Greetings from Las Vegas! Today, I had the privilege and pleasure to grace the Black Hat stage and talk all about vulnerability scoring systems like CVSS, EPSS, SSVC, and other systems for determining software vulnerability “threatiness.”
While there is a lot to dissect within the whole talk and paper, I wanted to take a minute to zoom into one of the findings about scoring systems that I think is super interesting — so interesting, in fact, that we’re launching a fun little widget today so you can play along at home: EPSS Pulse.
During the course of my research, I noticed something interesting about EPSS: while there are loads of high-scoring vulnerabilities, what may be more interesting and relevant are those CVE-identified vulnerabilities that have seen recent, dramatic shifts in their EPSS scores.
Take for example, CVE-2015-3306 for ProFTP. It’s a ten year old vulnerability that’s been hovering around a 94% score since I started looking. That’s a pretty high score…critical even! But, it’s stable, and almost certainly already remediated by everyone who cares about the security of their ProFTP install. So, in the end, kind of boring.
Compare this to CVE-2025-54309 for CrushFTP. Pretty recent, and when it was published, it had an extremely low EPSS score of less than 0.1%. Totally ignorable! But then, on July 23, it leapt up to 74.4%. That seems like something worth paying attention to, and a reason to kick off a quick OSINT investigation to see if we can find out why this vulnerability is suddenly hot.
So, wouldn’t it be cool to be able to quickly and easily check to see what today’s EPSS fast movers are? While I wrote some shell scripting to do just that, the team here at runZero put together EPSS Pulse, the whiz-bang web app that does all the comparison work automatically, without a bunch of typing and grepping. Oh, and it’s quite pretty:

The part I really like about this tool is that you can see, at a glance, not only the recent big-movers, but also a snapshot of their recent history. Does today’s hot vuln have a habit of bouncing between two dramatically different scores, or did it creep up for a little while, or did it just jump yesterday after languishing in obscurity? This is a great bit of context that can quickly sketch out the shape of a suddenly-interesting vulnerability and decide if it’s worth following up.

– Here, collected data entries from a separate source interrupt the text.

Within r2SCAN+rVV10, an adatom of S on free-standing monolayer h-BN is found to have a q at EF = E_VBM + Eg/2 of 0.00 e.
Within TASK on r2SCAN+rVV10 geometries, a shorted capacitor of tetragonal (P4mm) BaTiO3 (001) between O-ended RuO2(110) electrodes (11 cation planes thick, ending in TiO2, rutile RuO2 strained to fit the film, abrupt single-domain model) (remark: not checked against measurements; sensitive to spin) is found to have an out-of-plane E-field in the film (negative if depolarizing) of 0.0 MV/cm.
the aqueous conversion of [Sn(H2O)6]⁴⁺ (octahedral, singlet) to [Sn(H2O)7]⁴⁺ (capped trigonal prismatic, singlet) (balanced with H2O(l)) was studied in PBE0-D3(BJ)/SMD//B3LYP-D4 with no outer waters (remark: not checked against measurements), where its standard-state Gibbs free energy change (25 °C) equals 12.5 kJ/mol.
Within r²SCAN, the asymmetrical 57° grain boundary (6 1̄ 5̄ 9̄)/(2̄ 5 3̄ 1̄1) of hcp Ru is found to have an excess volume per area, ΔV/A of 0.29 Å and a nearest-neighbor Ru-Ru distance (shortest) of 2.35 Å.
Within LAK on r2SCAN geometries, an O atom (neighbours Zn at 1.90 Å (which has 3 O), In at 2.19 Å (5 O), Zn at 2.22 Å (5 O), In at 2.25 Å (6 O); 3.28 Å from the defect) at an O vacancy (charge +1; the missing O was bonded to 2 In, 1 Ga and 1 Zn; nearest metals Zn at 1.8 Å, In at 2.0 Å, Ga at 2.1 Å, In at 3.1 Å and Ga at 3.6 Å) in amorphous InGaZnO4 (cooled at 3 K/ps) (remark: not checked against measurements; a learned potential made the glass; it may ionize in a larger cell; this form is never the stable one in HSE06) is found to have a Fermi contact coupling A_iso of ¹⁷O of -39.0 MHz, a principal value of A(¹⁷O) with the smallest magnitude of -31.5 MHz, an intermediate-magnitude ¹⁷O A-tensor principal component of -31.6 MHz and a ¹⁷O hyperfine principal value (largest in magnitude) of -53.8 MHz.
Within ωB97M-V//ωB97X-D3(BJ), gaseous AlMeCl2 (name: dichloro(methyl)aluminium) is found to have an Al(3p) character of the attached electron's orbital at the anion's equilibrium geometry of 37 %, an Al(3s) character of the attached electron's orbital at the anion's equilibrium geometry of 29 %, a Cl(3p) character of the attached electron's orbital at the anion's equilibrium geometry of 13 %, a C(2p) character of the attached electron's orbital at the anion's equilibrium geometry of 5 %, a fraction of the relaxed anion's excess-electron orbital outside the occupied free-atom shells of 11 % and a root-mean-square radius of the excess electron's orbital at the optimized anion geometry of 2.1 Å.
Within r2SCAN+rVV10, a free-standing (001) film of 4 cation layers cut from θ (C2/m) Al2O3 (indexed on a 11.8 × 2.9 × 5.6 Å cell, bare) (remark: not checked against measurements; it may have no barrier to the lower form; only metastable) is found to have a surface stress fxx (x along the 2.90 Å cell edge, tensile > 0) of 5.77 N/m, a surface stress ⊥ 2.90 Å cell edge (+ tensile, − compressive) of 4.97 N/m and an absolute off-diagonal component of the surface stress tensor, with one axis along the 2.90 Å cell edge of 0.00 N/m.
NH₂ adsorbed on the Al/Sc-terminated Al₃Sc(111) surface was studied in rev-vdW-DF2, where its Bader charge on the adsorbate (net) equals -0.81 e, its ΔWF on adsorption, 1.16 nm² per adsorbate equals -0.30 eV and its highest adsorbate normal-mode frequency (harmonic approximation) equals 3401 cm^-1.
Within transition-state theory on rev-vdW-DF2//r2SCAN+rVV10, bis(cyclopentadienyl)cobalt adsorbed on a full inhibitor layer of acetylacetone (enol) (bound by Hacac → C5H7O2* + ½ H2; 2.7 per nm²) on clean Co(0001) (A = 1.47 nm² per cell) (remark: not checked against measurements; with estimated vibrations) is found to have an Arrhenius Ea for molecular desorption at 250 °C of 0.48 eV, a log10[k_des,mol (s⁻¹)] at 150 °C of 10.8, a log10[k_des,mol (s⁻¹)] at 250 °C of 11.9 and a log10[k_des,mol (s⁻¹)] at 350 °C of 12.6.
the gas-phase reaction MoO2Br2 + Si(NH2)(OSiH3)3 → MoO2(NHSi(OSiH3)3)Br + HBr (second reactant: a molecular model of an amino group on oxide; surface modeled: silicon oxynitride) was studied in ωB97M-V//ωB97X-D3(BJ) (remark: not checked against measurements), where its 298 K reaction enthalpy equals 23.7 kJ/mol, its molar Gibbs energy change on reaction at 100 °C and a pressure of 1 bar equals 44.6 kJ/mol, its molar Gibbs energy change on reaction at 200 °C and a pressure of 1 bar equals 50.6 kJ/mol, its molar Gibbs energy change on reaction at 300 °C and a pressure of 1 bar equals 56.6 kJ/mol and its molar Gibbs energy change on reaction at 400 °C and a pressure of 1 bar equals 62.6 kJ/mol.
Within r2SCAN+rVV10 on rescaled PBEsol geometries, the close-packed step with a triangular microfacet (type B) between (111) terraces of NiSi₂ (fluorite structure, unreconstructed, terrace ending in a whole Si-Ni-Si layer, one layer high, from the vicinal (110) surface with terraces 4.4 Å wide, second lowest-energy edge termination in PBEsol at midway chemical potentials, whose least coordinated atom is Ni with 4 neighbours, with 1 fewer Si atom per period than the crystal and its terraces would have) (remark: rough, as it depends on the slab's thickness; such dipoles came out smaller than the few measured ones) is found to have an electric dipole moment of one repeat length of step (positive for work function change ΔΦ < 0) of -0.034 D.
Within PBEsol (partly with r2SCAN force constants) + T-matrix and Boltzmann transport, Sn on As's site in cubic BAs (space group F-43m) (charge -1, no free-carrier scattering, 1e20 defects/cm³) (remark: the same calculation in r2SCAN missed its lab check on dopants that give free carriers) is found to have an average phonon-defect scattering rate at 1.5 THz of 0.14 ns⁻¹, an average phonon-defect scattering rate at 2 THz of 0.60 ns⁻¹, an average phonon-defect scattering rate at 3 THz of 9.5 ns⁻¹, an average phonon-defect scattering rate at 4 THz of 84 ns⁻¹, an average phonon-defect scattering rate at 6 THz of 35 ns⁻¹ and an average phonon-defect scattering rate at 8 THz of 25 ns⁻¹.
Within ωB97X-D3(BJ), gaseous GeHF (name: fluorogermylene) is found to have a germanium–hydrogen distance of 1.601 Å, a germanium–fluorine distance of 1.760 Å and a θ_F-Ge-H of 94 deg.
The reaction S-S + HF → S-F + H-S of one molecule with one S-S bond in non-crystalline GeS₂ (lowest identified by screening such bonds) was studied in rev-vdW-DF2 on r2SCAN+rVV10 geometries (remark: barely checked against measurements; a learned potential made the glass; probably about 0.2 eV too low, to judge by coupled cluster on molecules), where its TS energy (relative to the isolated molecule and bare glass) equals 1.69 eV.
dissociative electron ionisation of an isolated C₂F₅CH=CH₂ molecule into CF₃CFCHCH₂⁺, atomic fluorine and 2 outgoing electrons (parent molecule: 3,3,4,4,4-pentafluoro-1-butene) was studied in r2SCAN-D4//ωB97X-D3(BJ), where its thermodynamic threshold energy at 0 K equals 12.76 eV.
Within HSE06-D3(BJ) on r2SCAN+rVV10 geometries, a bilayer of α-In2Se3-type In2S3 (fourfold side down) midway between AbBcA BcCaB and AbBcA CaAbC stacking (stacking sequence read from the bottom up, capital letters denote anions) (remark: not checked against measurements; a layer's own planes slip at some shifts, so it may keep its form only by symmetry) is found to have an electrostatic potential step Δφ across the slab (vacuum above minus below) of -3376.6 mV.
Within scalar-relativistic r2SCAN, the Ca + Ca system (two neutral atoms in free space) (most stable electronic state found within the spin-unrestricted approach) is found to have a number of spin-up minus spin-down electrons with the atoms 2 Å apart of 2, a number of spin-up minus spin-down electrons with the atoms 2.2 Å apart of 2, a number of spin-up minus spin-down electrons with the atoms 2.4 Å apart of 2, a number of spin-up minus spin-down electrons with the atoms 2.6 Å apart of 2, a number of spin-up minus spin-down electrons with the atoms 3.5 Å apart of 0.00 and a number of spin-up minus spin-down electrons with the atoms 3.75 Å apart of 0.00.
SiGe (F-43m) with N on 3.7% of the Si sites (8.7×10²⁰ cm⁻³) (ordered alloy, periodic array of neutral dopants, at the undoped r2SCAN lattice, site symmetry -43m) was studied in r²SCAN (remark: not checked against measurements), where its mean nearest-neighbour distance of nitrogen equals 2.158 Å, its deviation of the nitrogen position from the ideal site equals 0.00 Å and its mean undoped-host bond length at the substitution site equals 2.402 Å.
Within PBEsol on r2SCAN geometries, vacancy-mediated migration of Ru in Mo (space group Im3̄m) (substitutional on the Mo site, paired with V_Mo) (remark: not checked against measurements) is found to have a barrier to long-range 3D migration of 1.14 eV, a highest transition-state energy among the impurity hops, referenced to the ground-state impurity–vacancy complex of 1.00 eV and a solute–vacancy binding energy (positive = attractive) of 0.39 eV.
Within rev-vdW-DF2//r2SCAN+rVV10, the removal of one surface atom as CuF(g) on Cu(110) + 8.4 F/nm² (adsorbed on the bare surface) (surface area of 0.72 nm² per cell) (remark: not checked against measurements; an upper bound) is found to have a removal energy at the easiest site found, with any ligands taken from the surface of 3.30 eV.
the OH⁺ + Re(OH)₃ + 2e⁻ fragmentation channel of gas-phase Re(OH)₄ under electron impact was studied in r2SCAN-D4//ωB97X-D3(BJ) (remark: not checked against measurements), where its thermodynamic threshold energy at 0 K equals 16.43 eV.
Within r2SCAN with semicore states, an O atom (bonded to 1 In and 2 Ga at 1.83 to 2.06 Å) in amorphous In-Ga-Zn oxide (In:Ga:Zn = 1:2:1) (defect-free, quenched sample 1) (remark: such values missed their lab check; a learned potential made the glass) is found to have an electric quadrupole coupling constant C_Q of the O-17 nucleus of 5.76 MHz.
Mo(C6H6)2 adsorbed on dried amorphous SiO2, with strained, exposed Si and 1.4 free OH per nm² (coverage 0.69 per nm², intact) was studied in r2SCAN+rVV10 (remark: one small patch, and a learned potential made the glass; the surface is metastable, as it has a lower form), where its shortest Mo-Si bond length between adsorbate and surface equals 2.96 Å, its largest Δd(Mo-C) on adsorption equals 0.095 Å and its largest adsorption-induced change in C-C bond length equals -0.015 Å.
A vacancy–Zn defect pair (v_In–Zn_In) in bixbyite In₂O₃ (charge -1, spin 1/2, on the In site with 6 O at a mean 2.18 Å and the In site with 6 O at a mean 2.19 Å, about C1 symmetry, nucleus: O with 1 O at 1.31 Å and 1 In at 2.47 Å, with the most spin) was studied in PBEsol on HSE06 geometries, where its isotropic ¹⁷O hyperfine constant A_iso equals -24.5 MHz, its anisotropic ¹⁷O hyperfine coupling constant b (A∥ = a + 2b) equals -84.3 MHz, its eQV_zz/h at the ¹⁷O nucleus equals 14.1 MHz and its Voronoi spin population of the atom equals 0.505 electrons.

All that said, I do worry that this is just another exercise in omen-checking. After all, EPSS pulls in signal data from all sorts of sources, and some of those sources are proprietary and opaque, so the “why” of a recent jump can still be a little mysterious. Scrying these reasons are still on you, the intrepid OSINT investigator, to figure out. But, EPSS Pulse can give you a handy starting place in measuring these score changes, so this seems like a pretty decent tool to help you figure out which vulnerabilities to chase today. Give it a whirl for a few days, and let me know what you think!